This is just soooo good - but difficult to know what to eat it with. I settled for a green salad with dressing made with sunflower oil, dash of sesame oil, good sqeeze of ginger juice (grate and squeeze) and a dash of soy.

Ingredients - serves 4

2 x 350g pork fillets
2 cloves garlic, crushed & finely chopped
1 tbsp Essential sunflower oil
1 tbsp soy sauce
2 tsp honey
2 tsp grated ginger
salt, pepper

8 English plums
25g butter
25g muscovado sugar
1 tbsp finely grated ginger
1/2 red chilli, seeded & finely chopped
100ml orange juice

  tenderloin with plums

Method

1 Mix together sunflower oil, soy, honey, garlic and ginger and rub over the fillets to coat. Place side by side in a roasting dish - with space between them - and lightly season with salt and pepper. Cover and chill for an hour or two.

2 Pre heat the oven to 200°C.
Roast the fillets for 30-40 minutes (depending on thickness), do the skewer test to make sure juices run clear, and then rest them in a warm place for 5 minutes.

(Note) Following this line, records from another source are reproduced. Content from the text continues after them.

First-principles data

Crystal; Space group; Case; Theory; Remark; Result; experimental value
Bi2LuO4Cl; P4/mmm; -; HSE06 hybrid DFT; -; "calculated largest energy gap near the Fermi level 2.471 eV; calculated gap between the highest occupied and lowest unoccupied levels 2.471 eV"; -
B2 ZnTi; -; neutral antisite Zn on the Ti sublattice, Zn-rich limit, 32-atom supercell; DFT (PBEsol); -; formation energy E_f 0.2 eV; -
FeB-type HfSi; Pnma; neutral Si vacancy, 32-atom cell, Si-rich; DFT (PBE); -; formation energy E_f 2.5 eV; -
GeTiO3; R-3; nanosheet, 2-layer stack; rev-vdW-DF2; -; "⟨d_NN⟩ 1.933 angstrom; thickness excluding van der Waals radii 10.67 angstrom; average layer spacing d_avg 6.564 angstrom"; -
AlScGaIn3N6; Cm; -; PET-OMAD-S (machine-learned potential); -; "G_Hill 58.91 GPa; isotropic Young's modulus in the Voigt–Reuss–Hill (VRH) scheme 156.1 GPa; highest zone-center phonon frequency of the computed cell 666.8 cm^-1; mixing energy relative to In3GaAl2N6 and In3GaSc2N6 in the Cm structure -1.388 meV atom⁻¹"; -
CdGdCsTe3; Cmcm; neutral Te self-interstitial, 36 atoms/cell; HSE06 hybrid DFT; -; maximum local spin moment 6.885 μB; -
Ge3Si3N8; P-6; neutral Ge vacancy, 42 atoms/cell; DFT (PBEsol); -; "cell spin magnetic moment 4 μB; maximum local spin moment 0.668 μB"; -
SnSSe (110); Imma; film thickness 8.0 Å; PBE+D3(BJ); doubtful: it includes the strain energy of another functional's geometry; surface energy γ 0.5 J m-2; -
Ge7Si; P3m1; Mn dopant on a Si site, 1/4 substitution; DFT (PBEsol); -; "unit cell dimension a 4.001 angstrom; lattice parameter c 13.02 angstrom; average bond length at the dopant site (4 nearest neighbors) 2.401 angstrom; ΔV/V (per-atom volumes) 0.131 %"; -
Ti3HfN4; Pm-3m; -; DFT-LDA; doubtful: it includes the strain energy of another functional's geometry; formation energy from the elements -2.4 eV per atom; -
vanadium monoselenide; -; slab model of the (11-20) surface, ~7 Å thick, outermost Se replaced by P; DFT (PBEsol); -; electron work function 4.9 eV; -
In2Bi2As3Br3; Cm; nanosheet, 1L; r2SCAN+D4; doubtful; valence band maximum below the vacuum level 5.4 eV; -
TiPbCl6; R3; nanosheet, 2-layer stack; HSE03; doubtful: the cells may differ in a second way, such as a distortion that only some of them made, so their differences needn't come from the stated change; valence band maximum below the vacuum level 8.3 eV; -
Au8NaK3; P3m1; -; DFT (PBE); -; cell volume per atom 23 Å3/atom; -
Pd2GeSi; Pmn21; -; DFT (PBEsol); -; formation energy from the elements -0.6 eV per atom; -
SnCuAg2; Pmn21; -; WC; doubtful: it includes the strain energy of another functional's geometry; formation energy from the elements 0.0 eV per atom; -
Hf2Ta3; C2/m; (100) surface, 20.7 Å film; DFT-LDA; -; D(E) averaged from about 0.2 eV below to about 0.2 eV above E_F 1.264 states/eV per atom; -
Mg3As2P4; P-43m; -; DFT (PBE); -; cell volume per atom 23 Å3/atom; -
lithium thiogallate (100); Pmn21; film thickness 13.3 Å; DFT (PBEsol); -; calculated energy gap 2.2 eV; bulk LiGaS2 (Pna21): band gap = 4.15 eV
GaAlN2; P4/mmm; -; WC; doubtful: it includes the strain energy of another functional's geometry; mixing energy relative to AlN and GaN in the Fm-3m structure 34.95 meV atom⁻¹; -
GaScY2N4; R-3m; -; r2SCAN meta-GGA; -; "unit cell dimension a 3.310 angstrom; lattice parameter c 31.64 angstrom"; -
Si5C3Ge2; Cm; -; SCAN; -; D(E) averaged from about 0.4 eV below to about 0.4 eV above E_F 0.104 states/eV per atom; -
Nb3Ta3C2B4; P-3m1; Cl dopant on a C site, 1/6 substitution; SevenNet-l3i5 (machine-learned potential); -; substitution energy E_sub 1.1 eV; -
ilmenite-type magnesium metasilicate (10-11); -; film thickness 11.7 Å; PBE+D3(BJ); -; valence band maximum below the vacuum level 5.5 eV; -
Ni3Pd2Ir3Si4; Pm; -; optB86b-vdW; -; calculated energy gap 0.0 eV; -
GaIn2As2Sb; P3m1; Si dopant on an As site (next to 4 In), 1/8 substitution; DFT-LDA; -; substitution energy E_sub 1.1 eV; -
ZrHfS4; P-3m1; As dopant on a S site (next to 3 Hf), 1-in-16 doping, with +1.5% equibiaxial strain parallel to (0001); PBE+D3(BJ); -; "unit cell dimension a 3.670 angstrom; lattice parameter c 11.30 angstrom; average bond length at the dopant site (3 nearest neighbors) 2.691 angstrom; ΔV/V (per-atom volumes) -0.774 %"; -
PtGe2; Pnnm; -; PET-OMAD-S (machine-learned potential); -; formation energy from the elements -0.4 eV per atom; -
Nb2CN; P4/mmm; -; PET-OMAD-S (machine-learned potential); -; cell volume per atom 11 Å3/atom; -
AlGaP2 (11-20); P3m1; film thickness 3.8 Å; DFT (PBE); -; CBM depth below vacuum 3.8 eV; -
Ti2SiGeO8; Immm; -; SevenNet-l3i5 (machine-learned potential); -; formation energy from the elements -2.5 eV per atom; -
Mg3ZnO4; C2/m; (010) surface, 7.5 Å film; DFT (PBEsol); -; valence band maximum below the vacuum level 4.6 eV; -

3While the pork is cooking, halve the plums and dispose of the stones. Heat the butter in a frying pan to foaming and add chopped chilli, ginger and sugar. Stir about for a minute with a wooden spatula then place plums cut side down into the spiced butter for a couple of minutes then turn and cook the other side for the same. Raise the heat and add orange juice to the pan, cook to reduce the sauce to syrupy then remove from heat.

4Cut fillets into 2cm slices and serve on warmed plates with spiced plums and sauce.